Wednesday would be the first time the House actually voted to hold a government official in contempt in one of the fights. The Judiciary Committee recommended that the House do so with Mr. Barr in the dispute over Mr. Mueller’s evidence. But the two sides struck a last-minute deal to avoid a formal contempt vote and the House merely voted to authorize court action to enforce the subpoena.

The only other direct precedent for Tuesday’s vote was in 2012, when Republicans then in control of the House held Mr. Holder in contempt in connection with requests for information about the botched Fast and Furious gun trafficking investigation. Republicans ended up suing the Obama administration in the case and ultimately prevailed, but the case took years to wind its way thought the courts and could have gone on longer if the Obama administration had continued to appeal.

The outcome in the census case could take just as long, potentially outlasting Mr. Trump’s term unless the two sides reach an agreement.

The Democrats specifically say the two cabinet secretaries “obstructed and delayed” an oversight committee investigation that began in January. Mr. Ross provided sworn testimony to the committee in March 2018 in which he said he had decided to add the question “solely” based on a December 2017 request from the Justice Department asking for data to better enforce the Voting Rights Act of 1965.

But documents revealed in court and evidence collected by the committee in interviews and document requests indicated that the decision may have been more complicated. The possibility of adding a citizenship question, long a dream of Republicans active in redistricting fights, was pitched to the Trump campaign, the evidence showed, and was discussed by White House officials in early 2017. Mr. Ross himself sought to add a citizenship question before the Justice Department request and personally sought its assistance in September 2017.

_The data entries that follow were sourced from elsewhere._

As -7.08 9.943 7.1
As -9.948 12.813 7.094
Rh -8.856 0.445 8.484
Al -8.525 5.627 8.505
Al -11.392 8.493 8.507
Al -5.64 8.51 8.512
Al -8.514 11.379 8.508
Al -14.269 11.294 8.574
Al -11.325 14.254 8.57
As -12.845 7.08 9.895
As -7.088 7.073 9.911
As -9.953 9.937 9.91
As -12.801 12.779 9.909
As -7.103 12.839 9.898
As -9.93 15.77 9.879
As -9.89 4.212 9.966
As -15.713 9.91 9.963
As -4.206 9.874 9.975
Al -11.384 5.64 11.27
Al -8.528 8.496 11.323
Al -14.26 8.556 11.297
Al -5.663 11.365 11.269
Al -8.595 14.283 11.259
Al -16.946 11.376 11.428
Al -11.383 11.356 11.352
Al -14.198 14.175 11.389
Al -11.38 16.936 11.426
As -9.949 7.028 12.698
As -12.849 9.941 12.719
As -7.064 9.933 12.693
As -9.953 12.834 12.706
As -15.583 12.806 12.876
As -12.81 15.567 12.868
Al -11.427 8.451 14.038
Al -8.538 11.348 14.062
Al -14.3 16.978 14.244
Al -14.085 11.426 14.286
Al -11.429 14.077 14.274
Al -16.982 14.292 14.262
As -10.139 10.021 15.183
As -12.647 12.658 15.824
As -15.804 15.807 15.755
Al -14.249 14.228 16.837

A periodic cell (Al26As27Rh, net moment 2 μB), relaxed in HSE06:
54
Lattice="-8.5181 0 8.5181 0 8.5181 8.5181 -8.5181 8.5181 0" pbc="T T T"
Al -5.676 5.664 0.028
Rh -8.509 8.511 0.007
Al -2.794 0.02 2.797
Al -8.488 5.661 2.85
Al -2.844 5.683 2.84
As -4.26 4.255 4.258
As -7.088 7.107 4.256
As -9.926 9.944 4.251
Al -5.725 0.018 5.72
Al -8.529 2.845 5.697
Al -2.849 2.821 5.672
Al -11.356 5.688 5.681
Al -5.676 5.682 5.678
Al -0.033 5.662 5.668
Al -8.514 8.517 5.674
As -7.098 4.272 7.097
As -9.938 7.111 7.1
As -4.253 7.109 7.088
As -12.791 9.943 7.109
As -7.09 9.94 7.091
As -9.944 12.751 7.091
Al -11.333 2.841 8.507
Al -5.698 2.845 8.526
Al -8.518 5.685 8.518
Al -2.841 5.666 8.486
Al -11.366 8.517 8.523
Al -5.67 8.518 8.514
Al -8.518 11.341 8.518
As -9.939 4.272 9.938
As -12.785 7.108 9.947
As -7.097 7.11 9.937
As -15.632 9.93 9.934
As -9.946 9.939 9.944
As -4.245 9.944 9.925
As -12.779 12.787 9.939
As -7.093 12.753 9.944
As -9.868 15.578 9.877
Al -8.511 2.85 11.345
Al -5.678 5.691 11.357
Al -14.204 8.544 11.354
Al -8.522 8.517 11.362
Al -5.671 11.339 11.363
Al -11.363 11.361 11.366
As -9.949 7.108 12.778
As -12.774 9.94 12.78
As -7.111 9.946 12.786
As -15.611 12.787 12.775
As -9.94 12.786 12.782
As -12.775 15.646 12.778
Al -11.343 8.545 14.207
Al -14.187 11.361 14.192
As -9.913 9.922 15.631
As -12.772 12.786 15.617
As -15.686 15.575 15.675

A periodic cell (Al26As27Rh, charge -1, net moment 1 μB), relaxed in HSE06:
54
Lattice="-8.5181 0 8.5181 0 8.5181 8.5181 -8.5181 8.5181 0" pbc="T T T"
Al -2.826 5.646 2.824
Al -8.51 5.7 2.82
Al -11.284 8.518 2.774
Al -5.646 8.515 2.88
As -4.259 4.24 4.259
As -7.083 7.083 4.274
As -9.92 9.94 4.253
Al -5.687 5.646 5.699
Al -0.004 5.703 5.703
Al -8.508 8.509 5.678
Al -11.359 11.332 5.683
As -7.106 4.218 7.108
As -9.935 7.095 7.103
As -4.259 7.088 7.089
As -12.794 9.937 7.117
As -7.089 9.947 7.094
As -9.944 12.768 7.091
Rh -8.529 0.171 8.51
Al -8.517 5.652 8.519
Al -11.365 8.508 8.527
Al -5.67 8.51 8.512
Al -8.517 11.359 8.52
Al -11.316 14.229 8.518
Al -5.713 14.225 8.52
Al -14.222 11.325 8.581
As -9.794 15.656 9.827
As -9.928 4.218 9.93
As -7.099 7.095 9.933
As -9.946 9.946 9.943
As -4.24 9.94 9.919
As -12.766 12.805 9.927
As -7.089 12.769 9.947
As -12.774 7.085 9.951
As -15.561 9.866 10.017
Al -16.978 11.333 11.348
Al -8.525 8.51 11.359
Al -5.676 11.33 11.355
Al -11.364 11.377 11.367
Al -14.183 14.207 11.366
As -9.949 7.086 12.765
As -7.116 9.941 12.786
As -12.776 9.954 12.777
As -15.619 12.807 12.786
As -9.935 12.81 12.766
As -12.776 15.67 12.778
Al -11.386 8.521 14.159
Al -8.578 11.34 14.203
Al -14.186 11.377 14.19
Al -11.369 14.205 14.189
Al -5.751 8.516 14.263
As -10.009 9.899 15.526
As -12.789 12.809 15.625
As -15.749 15.653 15.739
Al -11.338 11.334 16.972

A periodic cell (Al26As27Rh, charge +2), relaxed in DD-RSH-CAM:
54
Lattice="-8.5181 0 8.5181 0 8.5181 8.5181 -8.5181 8.5181 0" pbc="T T T"
Al -2.833 2.841 0.072
Al -5.649 5.66 0.06
Al -0.067 2.847 2.836
Al -5.678 2.857 2.844
Al -5.676 8.496 2.841
Al -2.865 0.081 2.862
Al -8.467 5.66 2.867
Al -2.849 5.689 2.85
As -4.258 4.268 4.259
As -7.099 7.115 4.266
As -9.933 9.943 4.283
Al -5.653 0.08 5.654
Al -8.455 2.839 5.687
Al -2.841 2.856 5.674
Al -11.336 5.677 5.699
Al -5.671 5.688 5.665
Al -0.058 5.664 5.652
Al -8.514 8.518 5.695
Al -2.837 8.496 5.683
Al -5.684 11.339 5.686
As -7.1 4.294 7.095
As -9.934 7.107 7.101
As -4.274 7.117 7.094
As -12.749 9.942 7.102
As -7.102 9.943 7.101
As -9.932 12.77 7.102
Al -5.679 2.849 8.443
Al -8.518 5.699 8.519
Al -2.869 5.663 8.452
Al -11.338 8.518 8.522
Al -5.697 8.519 8.515
Al -8.517 11.346 8.519
Rh -8.51 16.956 8.526
As -9.939 4.293 9.939
As -12.766 7.117 9.94
As -7.101 7.108 9.935
As -15.693 9.886 9.854
As -9.934 9.943 9.935
As -4.287 9.944 9.935
As -12.786 12.762 9.947
As -7.104 12.772 9.934
As -9.929 15.645 9.921
Al -5.698 5.682 11.339
Al -8.521 8.519 11.341
Al -11.348 11.339 11.354
As -9.94 7.117 12.767
As -12.775 9.946 12.779
As -7.103 9.943 12.753
As -15.609 12.763 12.769
As -9.942 12.76 12.79
As -12.775 15.593 12.778
As -12.763 12.759 15.611
As -15.627 15.645 15.63
As -9.851 9.872 15.71

A periodic cell (Al26As27Rh), relaxed in DD-RSH-CAM:
54
Lattice="-8.5181 0 8.5181 0 8.5181 8.5181 -8.5181 8.5181 0" pbc="T T T"
Al -2.812 0.054 2.813
Al -2.806 5.591 2.809
Al -8.499 5.745 2.812
Al -5.571 8.451 2.95
Al -8.463 11.298 2.852
As -4.258 4.237 4.26
As -7.074 7.072 4.308
As -9.92 9.939 4.284
Al -2.935 8.464 5.58
Al -5.708 0.055 5.704
Al -5.707 5.592 5.713
Al -11.361 5.69 5.676
Al -8.507 8.503 5.698
Al -11.348 11.358 5.69
Al -5.688 11.38 5.691
As -7.127 4.16 7.123
As -9.925 7.081 7.112
As -4.302 7.078 7.074
As -12.756 9.938 7.116
As -7.102 9.952 7.104
As -9.936 12.799 7.097
Rh -8.513 0.273 8.523
Al -8.517 5.628 8.519
Al -14.228 5.745 8.54
Al -2.806 5.747 8.493
Al -11.34 8.503 8.529
Al -5.693 8.505 8.508
Al -2.846 11.299 8.457
Al -8.517 11.377 8.52
Al -14.193 11.294 8.571
As -9.819 15.762 9.826
As -9.91 4.16 9.911
As -7.11 7.084 9.925
As -4.279 9.942 9.919
As -9.934 9.952 9.933
As -12.757 12.815 9.929
As -7.099 12.801 9.94
As -12.73 7.073 9.963
As -15.5 9.764 10.065
Al -8.528 8.505 11.34
Al -11.346 11.38 11.347
Al -5.687 11.36 11.347
Al -5.676 5.69 11.359
As -9.962 7.077 12.732
As -7.117 9.943 12.753
As -12.776 9.997 12.778
As -15.622 12.817 12.8
As -9.934 12.82 12.752
As -12.778 15.648 12.777
Al -8.54 5.747 14.227
Al -8.58 11.303 14.181
As -10.05 9.789 15.494
As -12.8 12.819 15.623
As -15.731 15.762 15.732

A periodic cell (Al26As27Rh, charge -1, net moment 3 μB), relaxed in DD-RSH-CAM:
54
Lattice="-8.5181 0 8.5181 0 8.5181 8.5181 -8.5181 8.5181 0" pbc="T T T"
As -7.097 7.106 4.248
As -4.259 4.269 4.258
As -9.939 9.947 4.252
Al -5.684 5.69 5.683
Al -8.518 8.519 5.67
Al -11.354 11.36 5.682
As -7.096 4.256 7.095
As -9.939 7.1 7.097
As -4.249 7.106 7.096
As -12.783 9.947 7.096
As -7.096 9.945 7.096
As -9.939 12.793 7.097
Al -8.518 5.668 8.518
Al -11.365 8.519 8.518
Al -5.67 8.519 8.519
Al -14.215 11.341 8.54
Al -8.518 11.368 8.518
Al -11.352 14.207 8.539
Rh -8.514 17.003 8.522
As -9.94 4.256 9.941
As -12.787 7.106 9.939
As -7.097 7.1 9.939
As -15.622 9.934 9.932
As -9.94 9.945 9.94
As -4.252 9.947 9.939
As -12.781 12.773 9.93
As -7.098 12.793 9.938
As -9.949 15.608 9.95
Al -14.211 8.553 11.343
Al -17.012 11.341 11.339
Al -11.349 17.023 11.349
Al -11.353 5.689 11.353
Al -8.517 8.519 11.367
Al -11.365 11.361 11.369
Al -5.683 11.36 11.354
Al -14.193 14.186 11.361
Al -8.541 14.205 11.353
As -9.939 7.105 12.787
As -12.775 9.931 12.779
As -7.097 9.948 12.785
As -15.624 12.774 12.773
As -9.928 12.773 12.784
As -12.776 15.621 12.778
Al -11.339 8.553 14.215
Al -8.544 11.339 14.219
Al -14.186 11.361 14.188
Al -17.014 14.206 14.202
Al -11.359 14.184 14.195
Al -14.205 17.023 14.205
As -9.926 9.93 15.628
As -12.77 12.772 15.626
As -15.604 15.607 15.605
Al -11.335 11.339 17.012
Al -14.201 14.205 17.014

When Mr. Cummings issued subpoenas for documents related to departmental decision making, neither the Justice Department nor the Commerce Department fully complied, he said, producing records that were heavily blacked out or already public.

The United States used to include a citizenship question on all census forms, but since 1950, it has appeared only on a longer, more detailed questionnaire sent at random to a small number of households and not on the forms that most residents receive.

The debate over the citizenship question is not an academic one. Government experts have estimated that asking respondents their citizenship status would scare many immigrants from responding to the census, which counts all people living in the United States, not just citizens. It could ultimately result in an undercount of about 6.5 million people, they say.

States rely on raw population data, rather than eligible voters, to draw House districts and to determine access to federal social welfare programs. Democrats were fearful that a significant undercount could reduce their representation and affect how hundreds of billions of dollars in federal spending were distributed.